Economics Transformation: The most notable characteristic of the 1950s was the economic boom fueled by the growing availability of consumer goods. Despite the sometimes conservative rhetoric of the Eisenhower administration, most governmental leaders came to accept the principle that the federal government had a responsibility to promote economic prosperity through its spending and taxation policies. The Cold War helped to fuel federal spending on science, technology, and transportation, all of which had a significant impact on the American economy and society.
Culture: The postwar period witnessed important changes in American culture, especially the growth of the middle class. The wide availability of consumer goods and new media such as television helped to create a society that valued economic prosperity and mass consumption. Popular images of the decade emphasize the widespread sense of conformity. As the decade progressed, however, many intellectuals came to see the society as sterile and unimaginative. Furthermore, a new youth culture emerged, demonstrating an increasing sense of alienation with America’s middle-class culture and helping to lay the groundwork for the more widespread protests of the 1960s.

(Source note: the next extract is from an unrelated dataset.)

Sc3SiC (space group Pm-3m) was studied in MS-B86bl, where its ΔH_f equals -0.69 eV atom⁻¹. SrLaNi2N2 (space group P-4m2) was studied in LDA, where its magnetic moment equals 0.00 μB/atom. Within rVV10, ZrPtS2Se2 (space group P3m1) (on the lattice of TiPtS2Se2) (remark: without LO-TO splitting) is found to have a highest optical phonon frequency at Γ of 328 cm-1. Within LDA, Hf2TiPt9 (space group P-3m1) is found to have a density of states within about 0.4 eV of the Fermi energy of 0.489 states/eV per atom. Ca2Cd3Se4Te (space group Cm) (+1.5% uniaxial strain along [100]) was studied in HSE06, where its atomic volume equals 25.7 A^3/atom. Within r²SCAN, B19 TiAu martensite (+0.5% (001) biaxial strain) is found to have a lowest optical phonon frequency at Γ (imaginary shown as negative) of 71.89 cm-1. Ruddlesden-Popper Sr3Fe2O6 (space group I4/mmm) was studied in r²SCAN (remark: not the ground state; without LO-TO splitting), where its highest optical phonon frequency at Γ equals 618 cm-1. Within HSE06, SrLaPd6Au4 (space group Immm) is found to have a ΔH_f of -0.64 eV atom⁻¹. Within r²SCAN, CaZrHf2O7 (space group C2) is found to have a calculated electronic band gap of 5.13 eV. Within r²SCAN, BaSr2CaZn (space group P4/mmm) is found to have a density ρ of 2.896 g/cm^3, a mean distance to the closest neighbouring atom of 3.339 Å, a lattice constant a of 6.307 Å, a length of lattice vector c of 6.026 Å and an average Zn-site bond length (6 nearest neighbors) of 3.107 Å. Ca2PtGaN (space group P4/mmm) was studied in PET-OMat-S (machine-learned potential), where its bulk elastic modulus equals 60 GPa. ordered Sc0.5Ga0.5N (space group R-3m) was studied in PBEsol (remark: without LO-TO splitting), where its highest optical phonon frequency at Γ equals 660 cm-1. CsLuSeTe (space group R3m) was studied in PET-MAD-S 1.6 (machine-learned potential), where its G_Hill equals 20.89 GPa, its polycrystalline Young's modulus (Hill) equals 52.32 GPa, its stiffness matrix element C11 equals 62.13 GPa, its stiffness matrix element C12 equals 18.95 GPa, its stiffness matrix element C13 equals 21.45 GPa and its stiffness matrix element C33 equals 69.78 GPa. Within HSE06, Sr3STe2 (space group I4/mmm) is found to have an electron effective mass m* of 0.35 m_e. Within PET-OMat-S (machine-learned potential), Co2AuSn2 (space group P3m1) (P = 3 GPa) is found to have a lowest optical phonon frequency at Γ (imaginary shown as negative) of 85.69 cm-1. Hf2TiO6 (space group P-3m1) was studied in vdW-DF-cx, where its atomic volume equals 13.2 A^3/atom. L12 Fe3Pt (space group Pm-3m) (+2.4% biaxial strain in the (110) plane) was studied in r2SCAN+rVV10, where its magnetic moment equals 2.33 μB/atom. Experimentally, unstrained Fe3Pt (Cu3Au (L1_2) type, ordered, Pm-3m) has a saturation moment per atom of 2.2 μB (extrapolated to 0 K, magnetization). Within WC, ZrTiIr6 (space group P4/mmm) is found to have a calculated electronic band gap of 0.00 eV. Within r²SCAN, Rb2YGaBr6 (space group R-3) is found to have a ΔH_f of -1.90 eV atom⁻¹. Sr2Ru4Ge2AsP (space group Amm2) was studied in r2SCAN+SOC, where its ΔH_f equals -0.74 eV atom⁻¹. Within PBEsol, MgB2SiO6 (space group R-3) (remark: doubtful) is found to have a hole effective mass m_h* harmonically averaged over directions of 1.379 m_e. Cd5MgS4Se2 (space group P-3m1) was studied in HSE06, where its ΔH_f equals -0.78 eV atom⁻¹. Within PBEsol, ScZrRhCu (space group F-43m) (P = 12 GPa) (remark: without LO-TO splitting) is found to have a highest optical phonon frequency at Γ of 258 cm-1. Within MACE-MPA-0 (machine-learned potential), RuNi4 (space group R-3m) is found to have an atomic volume of 11.7 A^3/atom.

Demographic Change: Postwar prosperity helped to create a new generation of “baby boomers,” as the end of the Depression and WWII made Americans more willing to start families. Inexpensive housing and dissatisfaction with urban life led to the proliferation of suburbs, while the American West grew significantly from government spending and internal migrations. Cities became increasingly populated by African Americans, Latinos, and other minority groups, who faced significant poverty even as the country as a whole prospered.
American Diversity: While white, middle-class virtue seemed to dominate the American landscape, African Americans and other groups began to struggle to achieve a greater voice in American society. The Supreme Court’ decision to end segregation in schools brought civil rights into the forefront of the national consciousness, while African-American activists began a long battle against segregation with protests in Montgomery, Alabama, and elsewhere efforts that made civil rights an issue that Americans found increasingly difficult to ignore by the end of the decade.
War and Diplomacy: The Eisenhower administration faced growing challenges outside of Europe, particularly in the Middle East and Southeast Asia. Although Eisenhower sought to limit American defense spending and its foreign commitments, the Cold War had spread to most corners of the globe by the time Eisenhower left office in 1960. The Cold War had unfortunate domestic ramifications, as Senator Joseph McCarthy, capitalized on popular fears in an effort to uncover communist influence in the government and other arenas of American life.
EXAM TIPS: The ability to analyze presidential leadership is crucial to understanding many different periods in American history, and the 1950s are no exception. President Eisenhower, like the decade during which he served as president, was long considered a passive president who was more interested in playing golf than in running the country. More recent historians, however, have emphasized his behind-the-scenes leadership and argue that his apparent lack of activity reflected a more philosophical belief that the nation needed stable, calm leadership – especially during a time of global crisis – and a restrained use of federal power after two decades of Democratic activism, rather than laziness.

An important skill for the AP Exam is to be able to differentiate between popular perceptions of a particular period and the more nuanced view that frequently emerges as scholarship develops. Both the 1920s and the 1950s, for example, are often considered decades of prosperity, cultural conformity, and conservatism in popular imagination. Below the surface, however, significant sources of protest existed in each decade. Many of the protest movements that emerged full-blown during the 1960s had significant roots during the 1950s.